State, as a bare number, how many lines below contain "elastic".

== Segment start ==

DFT results

With PET-OMAD-S (machine-learned potential), we obtain for ordered AlAs₀.₂₅P₀.₇₅ (space group P-43m) a H_V (empirical estimate) of 6.103 GPa, a longitudinal wave velocity of the polycrystalline aggregate of 6.976 km/s, a transverse sound velocity v_t of the polycrystalline aggregate of 3.854 km/s and a Debye characteristic temperature from elastic data of 463.1 K. Calculations on rock salt CdO with optB88-vdW yield a cell volume per atom of 13.5 Å3/atom. In the lab, it shows a volume of 12.95 Å³/atom (diffraction).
Simulation summary

- Hf2SnV2S10 in P-3m1: rVV10 largest spin moment on one atom 1.169 μB
- W2RuNi2Si4 in P3m1, trigonal: SevenNet-0 (machine-learned potential) (remark: doubtful: it relaxed to a cell whose proportions differ from the given one's by over 8%) formation energy -0.16 eV per atom
- MgCdHg2Se4 in P3m1, trigonal, P3m1 ordered phase, 30% dissimilar pairs: M06-SX (remark: doubtful: it includes the strain energy of another functional's geometry) energy relative to the P3m1 order with 20% unlike pairs 1.077 meV/atom
- Cs2HgSnS4 in C2, monoclinic: rSCAN (remark: doubtful: it includes the strain energy of another functional's geometry) formation energy -0.88 eV per atom
- Fe4Co3Ni in Pmmm, orthorhombic: SCAN formation energy -0.19 eV per atom
- Na2LaYS4 in I-4m2, tetragonal: HSE06 calculated band gap 3.23 eV
- Fe2AlGe in P4/mmm, tetragonal, P4/mmm ordered phase, 67% dissimilar pairs: PBEsol+DMFT largest lasting moment of a d shell in the paramagnet 0.274 μB, largest instantaneous moment of a d shell 1.642 μB, mass enhancement of the quasiparticles 1.444
- Y3Fe2Co6Ni in R-3m, rhombohedral: PET-OMat-S (machine-learned potential) shear modulus (Hill average) 38.21 GPa, Young's modulus (Hill average) 102.6 GPa, elastic constant C11 158.9 GPa, elastic constant C12 90.91 GPa, elastic constant C13 74.55 GPa, elastic constant C33 180.0 GPa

First-principles data

Pd<sub>3</sub>Rh<sub>2</sub>Ti<sub>3</sub> in P-62m / r2SCAN / unscreened Drude ħω_p: 3.19 eV / lowest principal unscreened plasma frequency: 2.33 eV / lowest bulk plasmon energy: 10.77 eV / absorptance averaged over the solar spectrum in the opaque limit: 41 % / daylight transmittance of a 10 nm film: 21 % / width of the hyperbolic region: 0.00 eV
Zn<sub>3</sub>Au<sub>2</sub>Ca in C2/m / r2SCAN / unscreened Drude ħω_p: 4.89 eV / lowest principal unscreened plasma frequency: 3.49 eV / lowest bulk plasmon energy: 10.66 eV / plasmonic figure of merit −ε′/ε″ at 633 nm: 1.2 / absorptance averaged over the solar spectrum in the opaque limit: 24 % / daylight transmittance of a 10 nm film: 31 %
IrW<sub>3</sub>Ta<sub>4</sub> in Pmmm / r2SCAN / unscreened Drude ħω_p: 5.26 eV / lowest principal unscreened plasma frequency: 4.95 eV / lowest bulk plasmon energy: 23.77 eV / plasmonic figure of merit −ε′/ε″ at 633 nm: 0.18 / absorptance averaged over the solar spectrum in the opaque limit: 37 % / daylight transmittance of a 10 nm film: 17 %
Pd<sub>2</sub>IrMgB in P4/mmm / r2SCAN / unscreened Drude ħω_p: 1.58 eV / lowest principal unscreened plasma frequency: 1.45 eV / lowest bulk plasmon energy: 15.49 eV / plasmonic figure of merit −ε′/ε″ at 633 nm: 0.03 / absorptance averaged over the solar spectrum in the opaque limit: 40 % / daylight transmittance of a 10 nm film: 18 %
AgRuPu<sub>2</sub> in P4/mmm / r2SCAN / unscreened Drude ħω_p: 3.06 eV / lowest principal unscreened plasma frequency: 2.74 eV / lowest bulk plasmon energy: 11.59 eV / absorptance averaged over the solar spectrum in the opaque limit: 41 % / daylight transmittance of a 10 nm film: 19 % / width of the hyperbolic region: 0.00 eV
SnIn<sub>3</sub>Pd<sub>4</sub>Ba<sub>2</sub> in P-4m2 / r2SCAN / unscreened Drude ħω_p: 4.10 eV / lowest principal unscreened plasma frequency: 2.77 eV / lowest bulk plasmon energy: 10.30 eV / plasmonic figure of merit −ε′/ε″ at 633 nm: 1.2 / absorptance averaged over the solar spectrum in the opaque limit: 33 % / daylight transmittance of a 10 nm film: 45 %
PdTi<sub>6</sub>C<sub>4</sub> in Cmcm / r2SCAN / unscreened Drude ħω_p: 2.88 eV / lowest principal unscreened plasma frequency: 1.64 eV / lowest bulk plasmon energy: 11.57 eV / absorptance averaged over the solar spectrum in the opaque limit: 46 % / daylight transmittance of a 10 nm film: 28 % / width of the hyperbolic region: 0.00 eV
In<sub>2</sub>Mg<sub>3</sub>Sr in C2/m / r2SCAN / unscreened Drude ħω_p: 3.92 eV / lowest principal unscreened plasma frequency: 2.89 eV / lowest bulk plasmon energy: 10.71 eV / plasmonic figure of merit −ε′/ε″ at 633 nm: 0.22 / absorptance averaged over the solar spectrum in the opaque limit: 36 % / daylight transmittance of a 10 nm film: 19 %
Calculated properties

We ran B2GP-PLYP-D3(BJ)//ωB97X-D3(BJ) on the gas-phase dissociative electron attachment e⁻ + Mo(C4H6)(CO)3 → Mo(CO)3⁻ + 1,3-C4H6 (ligand: butadiene) (remark: not checked against measurements) and found that its thermodynamic threshold (T = 0 K) is 1.12 eV.
We ran B2GP-PLYP-D3(BJ)//ωB97X-D3(BJ) on the gas-phase dissociative electron attachment e⁻ + PdO(OH) → PdO + OH⁻ (remark: not checked against measurements) and found that its thermodynamic threshold (T = 0 K) is 0.95 eV.
When the MnOBr⁻ + Br dissociation channel of electron attachment to an isolated MnOBr₂ molecule is calculated with CCSD(T)//ωB97X-D3(BJ) (remark: not checked against measurements; some of this molecule's thresholds have a large triples correction; spin-contaminated), the thermodynamic threshold (T = 0 K) is -0.49 eV.
When H-atom loss on electron ionization of gaseous SbH₂(NCO) (products: SbH(NCO)⁺ + H + 2 e⁻) is calculated with ωB97M-V//ωB97X-D3(BJ) (remark: not checked against measurements), the thermodynamic threshold (T = 0 K) is 10.95 eV.
We ran r²SCAN-D4//ωB97X-D3(BJ) on the gas-phase ion-pair formation e⁻ + AsH2(iPr) → AsH(iPr)⁺ (rearranged) + H⁻ + e⁻ (remark: not checked against measurements) and found that its thermodynamic threshold (T = 0 K) is 10.14 eV.
We ran r²SCAN-D4//ωB97X-D3(BJ) on neutral loss of CF₃ on electron ionization of gaseous GeH₃(CF₃) (products: GeH₃⁺ + CF₃ + 2 e⁻) (remark: not checked against measurements) and found that its thermodynamic threshold (T = 0 K) is 11.17 eV.
When the gas-phase dissociative electron attachment e⁻ + Co(MeCp) → Co + MeCp⁻ is calculated with ωB97M-V//ωB97X-D3(BJ) (remark: not checked against measurements; unsure, as CCSD(T) disagrees), the thermodynamic threshold (T = 0 K) is 1.32 eV.
We ran CCSD(T)//ωB97X-D3(BJ) on the gas-phase dissociative ionization e⁻ + ZrMeCl2 → ZrCl2 + CH3⁺ + 2 e⁻ (remark: not checked against measurements) and found that its thermodynamic threshold (T = 0 K) is 12.97 eV.
We ran B2GP-PLYP-D3(BJ)//ωB97X-D3(BJ) on the gas-phase ionizing electron–Ir(O₂CH)₃ collision yielding Ir(O₂CH)₂ + O₂CH⁺ + 2e (fragment ion rearranged) (remark: not checked against measurements) and found that its thermodynamic threshold (T = 0 K) is 10.86 eV.
We ran ωB97M-V//ωB97X-D3(BJ) on the gas-phase dissociative ionization e⁻ + SeCl3 → SeCl2 + Cl⁺ + 2 e⁻ (remark: not checked against measurements) and found that its thermodynamic threshold (T = 0 K) is 14.00 eV.
We ran B2GP-PLYP-D3(BJ)//ωB97X-D3(BJ) on the gas-phase ion-pair formation e⁻ + TeMe(SiH3) → TeMe⁻ + SiH3⁺ + e⁻ (remark: not checked against measurements) and found that its thermodynamic threshold (T = 0 K) is 9.01 eV.
When the gas-phase ion-pair formation e⁻ + TaCl4(OPh) → TaCl4⁺ + OPh⁻ + e⁻ is calculated with B2GP-PLYP-D3(BJ)//ωB97X-D3(BJ) (remark: not checked against measurements), the thermodynamic threshold (T = 0 K) is 8.31 eV.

Simulation summary

PBEsol at r²SCAN's lattice gives a defect pair of Si-site Mg and antisite Si on the N sublattice in β-trisilicon tetranitride (charge state +1, Cs symmetry) a defect bond length d_Si-N (shortest) of 1.901 angstrom.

Calculated properties

According to r2SCAN+rVV10, AlMe2Cl adsorbed on GaN(10-10), with one NH2 on each top Ga and one H on each top N (coverage 1.01 per nm², intact) (remark: not checked against measurements) has an adsorption energy (against half a free [AlMe2Cl]2 molecule) of -1.27 eV.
Computed values

[PBE+D3(BJ)] Al5P2As2Sb [R3m]: electron effective mass = 0.33 m0
[MACE-MPA-0 (machine-learned potential)] rhombohedral Ni4GeSi3 [R3], -1.5% equibiaxial strain in (0001): total energy per atom referenced to zero strain = 3.943 meV per atom, half-trace of the in-plane stress tensor (compression negative) = -3.686 GPa
[PBE] hexagonal Ga2CaP2 [P6_3/mmc], at 1 GPa: calculated band-gap energy = 0.18 eV
[BLYP] L10 PtPd: lowest q = 0 optical phonon frequency ν_opt (minus sign if imaginary) = 118.7 cm⁻¹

{"formula": "trigonal Fe2 Ni7", "sg": "P-31m, no. 162", "xc": "DFT (r2SCAN)", "DOS within ~0.2 eV of E_F [states/eV per atom]": 1.377, "spin polarisation in the vicinity of the Fermi level [%]": -38.62, "maximum site-projected spin moment [Bohr magnetons]": 0.696}
{"formula": "orthorhombic Ni3 Sb2", "sg": "Ibam, no. 72", "xc": "DFT (r2SCAN)", "distance from nickel to the furthest atom in its first coordination sphere [Å]": 3.191}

Calculated properties

Crystal, Space group, System, Theory, Remark, Result
Al₂B₃N₅, #8, "C_N center (site 3 of 5), x_C = 20%", DFT (LDA), -, theoretical widest gap near the Fermi level 1.299 eV; theoretical gap between filled and empty levels 0.000 eV
ThSiS, I4/mmm, "P substituting for S, 1 in 10", DFT (r2SCAN), -, lattice constant a 3.910 Å; lattice constant c 17.29 Å; mean distance from the doped site to its 5 nearest neighbours 2.891 Å; change in volume per atom 0.321 %
Li₂NbBiO₆(112̄0) surface, #148, 5.2 Å thick film, DFT-PBEsol, -, electron affinity 5.61 eV
2H-WSSe, #186, "sheet, 3L", vdW-DF-cx, doubtful, electron affinity 3.46 eV
GaAl₃As₃Bi(112̄0) surface, #160, 4.1 Å thick film, hybrid DFT (HSE06), -, electron affinity 3.38 eV
HfTa₂Mo₂C₅, #12, "Cᵢ⁰ center, supercell of 30 atoms", DFT-PBE, -, largest shift of a host atom 0.348 Å
TiNbO₄, #119, -, DFT (LDA), -, magnetic moment 0.06 μB/atom
Ga₅AlSb₄As₂, #5, -, DFT (r2SCAN), -, volume 26.7 Å³/atom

DFT results

| compound | space group | method | result |
|---|---|---|---|
| Mg₃Pd₄In₂ | P3̄m1, no. 164 | PBEsol | frequency of the lowest Γ-point optical mode (negative values denote imaginary frequencies) 54.87 1/cm; ab-plane electron-phonon resistivity at 300 K 8.968 μΩ cm; ρ_c (phonon-limited, 300 K) 16.96 μΩ cm; electron-phonon coupling parameter 0.405; electronic mean free path at T = 300 K 11.27 nm |
| Al₇PSb₆ | I4̄m2, no. 119 | PBEsol | frequency of the lowest Γ-point optical mode (negative values denote imaginary frequencies) 41.58 1/cm |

DFT results

| formula | space group | method | density [g/cm³] | energy above competing phases [meV/atom] | cohesive energy [eV/atom] | states at Fermi level [per eV per atom] | expt. |
|---|---|---|---|---|---|---|---|
| WGe2 | I4/mmm | DFT-r2SCAN | 12.10 | 127 | 5.12 | 0.19 | density 12.1 g/cm³ (MoSi2 type, X-ray density, Ge-rich limit of homogeneity range, X-ray powder diffraction) |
According to r2SCAN+U, FeS2O6 (P-1) has a free path beyond which half of the heat is carried at 300 K by the Boltzmann equation in r2SCAN+U of 20.3 nm and a share of the heat-carrying phonons' scattering that is by four-phonon collisions at 300 K by the Boltzmann equation in r2SCAN+U of 27.1 %. According to r2SCAN+U, rhombohedral Mo2 O3 (R-3c) has a free path beyond which half of the heat is carried at 300 K by the Boltzmann equation in r2SCAN+U of 101.7 nm and a share of the heat-carrying phonons' scattering that is by four-phonon collisions at 300 K by the Boltzmann equation in r2SCAN+U of 2.0 %.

{"compound": "gallium nitride (GaN)", "system": "F in an interstitial position (F(i))", "method": "DD-RSH-CAM", "distance between F and its nearest neighbor N in the +1 charge state [Å]": 1.46, "distance between F and its nearest neighbor Ga in the 0 charge state [Å]": 1.87, "distance between F and its nearest neighbor Ga in the -1 charge state [Å]": 1.97}
{"compound": "wurtzite InN", "space_group": "P63mc", "system": "interstitial F", "method": "HSE06", "distance between F and its nearest neighbor N in the +1 charge state [Å]": 1.55, "distance between F and its nearest neighbor In in the 0 charge state [Å]": 2.24, "distance between F and its nearest neighbor In in the -1 charge state [Å]": 2.23}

Calculated properties

DFT-r2SCAN run on (131) orthorhombic VW surface (Cmmm) finished: electron work function = 4.12 eV
DFT-r2SCAN run on (11-20) hexagonal Hf5Sn3B surface (P63/mcm) finished: electron work function = 4.41 eV
DFT-PBEsol run on (310) tetragonal Ta3B2 surface (P4/mbm) finished: electron work function = 4.33 eV
DFT-r2SCAN run on (10-11) hexagonal ScFe6Ge6 surface (P6/mmm) finished: electron work function = 4.61 eV
r2SCAN+rVV10 run on (010) orthorhombic HfZr2N surface (Cmc21) finished: electron work function = 3.48 eV
DFT-r2SCAN run on W2Al (P-3m1), (10-10) surface finished: electron work function = 4.60 eV
r2SCAN+rVV10 run on MgPd2Sb (Fm-3m), (110) surface finished: electron work function = 4.36 eV
DFT-r2SCAN run on (20-3) monoclinic Sn2Te5 surface (C2/m) finished: electron work function = 4.75 eV
r2SCAN+rVV10 run on (001) tetragonal CaScSb surface (I4/mmm) finished: electron work function = 2.10 eV
DFT-r2SCAN run on (107) tetragonal Ta3Ni2 surface (I4/mmm), spin-restricted finished: electron work function = 4.53 eV
DFT-r2SCAN run on (021) monoclinic Ir3Al5 surface (C2/c) finished: electron work function = 4.10 eV
r2SCAN+U+rVV10 run on orthorhombic CaVO3 (Pnma), (120) surface finished: electron work function = 4.36 eV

Computed values

ZrGeSi (131) surface (Cmcm) / GGA-PBEsol / vacuum work function 4.32 eV
ZrCu2Zn3 (P6/mmm), (11-20) surface / r2SCAN meta-GGA / vacuum work function 4.27 eV
La4BiAs3 (I4/mmm), (100) surface / r2SCAN+rVV10 / vacuum work function 3.92 eV
YRh$_{2}$ (21$\bar{3}$0) surface (P6$_{3}$/mmc) / r2SCAN meta-GGA / vacuum work function 3.61 eV
Hf2BN (R-3m), (01-18) surface / r2SCAN meta-GGA / vacuum work function 3.77 eV
W2AlB2 (Cmmm), (130) surface / r2SCAN meta-GGA / vacuum work function 4.86 eV
LiPt$_{5}$Cu$_{3}$ (2$\bar{1}$$\bar{1}$2) surface (P$\bar{3}$1m) / r2SCAN meta-GGA / vacuum work function 5.10 eV
Hf$_{3}$BO (101) surface (Pnma) / r2SCAN meta-GGA / vacuum work function 3.47 eV
Pt$_{2}$NiAl (221) surface (P4/mmm) / r2SCAN+rVV10 / vacuum work function 4.83 eV
W4C3O2 (R-3m), (11-20) surface / r2SCAN meta-GGA / vacuum work function 4.74 eV
Zr$_{3}$TiO (211) surface (Pm$\bar{3}$m) / r2SCAN+rVV10 / vacuum work function 3.68 eV
Cd$_{2}$Pb$_{3}$Bi (118) surface (I4$_{1}$/amd) / r2SCAN meta-GGA / vacuum work function 3.95 eV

First-principles data

At the HSE level, O-vacancy defect near the interface between SiO<sub>2</sub> and GaN(1-100) (within a-SiO<sub>2</sub>, 1.4 Å beyond interface 2, first shell of 2 Si) (remark: one site in one model; a metastable level; this method missed its lab check) shows a Fermi level position above the GaN VBM where the stable charge state changes between +2 and +1 of 2.02 eV, an energy from the +2/+1 defect transition level up to the GaN CBM of 1.19 eV, an E<sub>t</sub> − E<sub>v</sub> (+2/+1), a-SiO<sub>2</sub> of 3.25 eV, a trap depth below the conduction band of amorphous SiO<sub>2</sub>, +2/+1 transition of 4.22 eV, a Fermi level position above the GaN VBM where the stable charge state changes between +1 and 0 of 1.17 eV and an energy from the +1/0 defect transition level up to the GaN CBM of 2.04 eV.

Calculated properties

BaCuScTe2Se (Cmcm) | r2SCAN+rVV10 | gap slope with pressure -44.4 meV/GPa | calculated gap slope with log volume 2.24 eV | calculated least direct gap slope with log volume 1.41 eV | hydrostatic bulk modulus 50.5 GPa
K2SnAs2S6 (P-3) | r2SCAN+rVV10 | gap slope with pressure 99.2 meV/GPa | calculated gap slope with log volume -3.17 eV | calculated least direct gap slope with log volume -3.40 eV | hydrostatic bulk modulus 31.9 GPa
CsHg5Cl11 (C2/m) | r2SCAN+rVV10 | gap slope with pressure -73.2 meV/GPa | calculated gap slope with log volume 1.16 eV | hydrostatic bulk modulus 15.9 GPa
ScIn3F6 (Fmmm) | DFT-r2SCAN | gap slope with pressure -236 meV/GPa | calculated gap slope with log volume 7.42 eV | calculated least direct gap slope with log volume 7.50 eV | hydrostatic bulk modulus 31.5 GPa
K2Be3SiAs4 (C222) | DFT-r2SCAN | gap slope with pressure 35.1 meV/GPa | calculated gap slope with log volume -1.37 eV | calculated least direct gap slope with log volume -1.37 eV | hydrostatic bulk modulus 39.2 GPa
BaMn2V2O8 (I41/acd) | r2SCAN+U | gap slope with pressure -48.8 meV/GPa | calculated gap slope with log volume 4.15 eV | calculated least direct gap slope with log volume 4.22 eV | log moment slope with log volume 0.12 | hydrostatic bulk modulus 85.0 GPa
NaCdVO4 (Cmcm) | DFT-r2SCAN | gap slope with pressure 10.8 meV/GPa | calculated gap slope with log volume -0.98 eV | calculated least direct gap slope with log volume -0.98 eV | hydrostatic bulk modulus 90.8 GPa
Cs(C2HO4)(C2H2O4)·2H2O (P-1) | r2SCAN+rVV10 | gap slope with pressure -15.7 meV/GPa | calculated gap slope with log volume 0.30 eV | calculated least direct gap slope with log volume 0.28 eV | hydrostatic bulk modulus 19.3 GPa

Computed values

Task: estimate the SCAN result for Rb2Cu2Cl3Br3 [Cm] (on the lattice of Cs2Cu2Cl3Br3).
Answer: maximum site-projected spin moment 0.575 μ_B

Q: What does GGA-PBE give for LiZr₂NiIn [Cmmm, orthorhombic]?
A: The a is 10.13 Å, the unit-cell edge length b is 10.43 Å, the length of lattice vector c is 3.504 Å, the calculated density is 6.512 g cm⁻³, the mean nearest-neighbour distance is 2.639 Å and the distance from zirconium to the closest atom in its first coordination shell is 2.553 Å.

Q: What does PET-OMAD-S (machine-learned potential) give for Cd₆MgSeTe₆ [Cm, monoclinic]?
A: The heat of formation is -0.5 eV/atom.

Q: What does PBE0@PBE give for SnC₃ [P4̄m2, tetragonal] (+0.8% uniaxial strain along [001])?
A: The calculated E_gap is 1.6 eV.

Task: estimate the LDA result for Pb₂SSe [P4/mmm, tetragonal].
Answer: calculated density 8.268 g cm⁻³, mean nearest-neighbour distance 2.977 Å, a 4.210 Å, length of lattice vector c 5.955 Å and average distance from the Pb site to its 6 nearest neighbors 2.977 Å

Q: What does SevenNet-0 (machine-learned potential) give for chromous chloride [Pnn2, orthorhombic]?
A: The volume per atom is 25 Å3/atom.
When CrCl2 (Pnnm) is measured, the volume is 23.00 Å³/atom (diffraction).

Task: estimate the GGA-PBEsol result for CoPtPdNi [Pm, monoclinic] (+0.5% biaxial strain in the (001) plane).
Answer: volume per atom 13 Å3/atom

Task: estimate the PET-OMAD-S (machine-learned potential) result for Zr₂CN [R3̄m, rhombohedral].
Answer: volume per atom 12 Å3/atom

Computed values

Calculations on Al substituting for C in 3R β-CuCNS (space group R3m) (1 in 13) with DFT (r2SCAN) yield a net μ_spin per cell of 1 μB and a maximum site-projected spin moment of 0.466 μB. Calculations on arsenic on the selenium site (As_Se) in BiSeO (space group #139) (1 in 10) with vdW-DF-cx (remark: doubtful: the moment doesn't fit the electron count, so bands are partly filled on this k-mesh) yield a net μ_spin per cell of 0.781 μB and a maximum site-projected spin moment of 0.202 μB. With WC, we obtain for a neutral missing sodium atom (V_Na) in NaCaCoH6 (space group #216) (36-atom cell) a net μ_spin per cell of 1 μB and a maximum site-projected spin moment of 0.264 μB. With mBEEF, we obtain for a neutral iodine-on-sodium antisite defect (I_Na) in NaIn2GaI4 (space group #10) (32-atom cell) (remark: doubtful: the moment doesn't fit the electron count, so bands are partly filled on this k-mesh) a net μ_spin per cell of 0.666 μB and a maximum site-projected spin moment of 0.138 μB. With DFT (LDA), we obtain for nitrogen on the oxygen site (N_O) (site 3 of 4) in MgZn3O4 (space group #26) (1 in 16) a net μ_spin per cell of 1 μB and a maximum site-projected spin moment of 0.615 μB. Calculations on scandium on the germanium site (Sc_Ge) (site 1 of 2) in GeSe2 (germanium diselenide) (space group #43) (1 in 12) with DFT-PBEsol (remark: doubtful) yield a net μ_spin per cell of 0.108 μB and a maximum site-projected spin moment of 0.017 μB. With DFT (r2SCAN), we obtain for tantalum on the zirconium site (Ta_Zr) in SrZrTeO6 (space group #149) (1 in 6) (remark: doubtful: the moment doesn't fit the electron count, so bands are partly filled on this k-mesh) a net μ_spin per cell of 0.556 μB and a maximum site-projected spin moment of 0.079 μB. With DFT-PBEsol, we obtain for a neutral indium-on-barium antisite defect (In_Ba) (site 2 of 2) in Ba3In2WO9 (space group #164) (45-atom cell) a net μ_spin per cell of 1 μB and a maximum site-projected spin moment of 0.190 μB. Calculations on Fe substituting for Pt in Li2PtH6 (space group Fm-3m) (1 in 8) with DFT (r2SCAN) yield a net μ_spin per cell of 2 μB and a maximum site-projected spin moment of 1.780 μB. Calculations on sulfur on the chlorine site (S_Cl) in Na3CrCl6 (space group #163) (1 in 24) with DFT (LDA) (remark: doubtful) yield a net μ_spin per cell of 11 μB and a maximum site-projected spin moment of 3.136 μB. Calculations on Co substituting for Li in ilmenite-type LiNbO3 (space group R-3) (12.5% Co) with DFT-PBEsol yield a net μ_spin per cell of 2 μB and a maximum site-projected spin moment of 1.949 μB. Calculations on sodium on the aluminum site (Na_Al) (1-fold site) in rhombohedral aluminum carbide (6.25% Na) with DFT (r2SCAN) (remark: doubtful: the moment doesn't fit the electron count, so bands are partly filled on this k-mesh) yield a net μ_spin per cell of 1.262 μB and a maximum site-projected spin moment of 0.465 μB. With DFT-PBEsol, we obtain for Cr substituting for Nb in rock-salt NbC (space group Fm-3m) (1 in 16) (remark: doubtful) a net μ_spin per cell of 0.726 μB. Calculations on nitrogen on the oxygen site (N_O) (site 1 of 3) in Mg5ZnO6 (space group #155) (1 in 24) with DFT (LDA) yield a net μ_spin per cell of 0.999 μB and a maximum site-projected spin moment of 0.455 μB. Calculations on molybdenum on the phosphorus site (Mo_P) (site 2 of 2) in CaP2N4 (space group #9) (1 in 8) with rev-vdW-DF2 yield a net μ_spin per cell of 1 μB. With DFT (r2SCAN), we obtain for a neutral interstitial fluorine atom (F_i) in Rb4MoS4 (space group #215) (36-atom cell) a net μ_spin per cell of 7.001 μB and a maximum site-projected spin moment of 1.305 μB.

== Segment end ==

### ANSWER BOX
2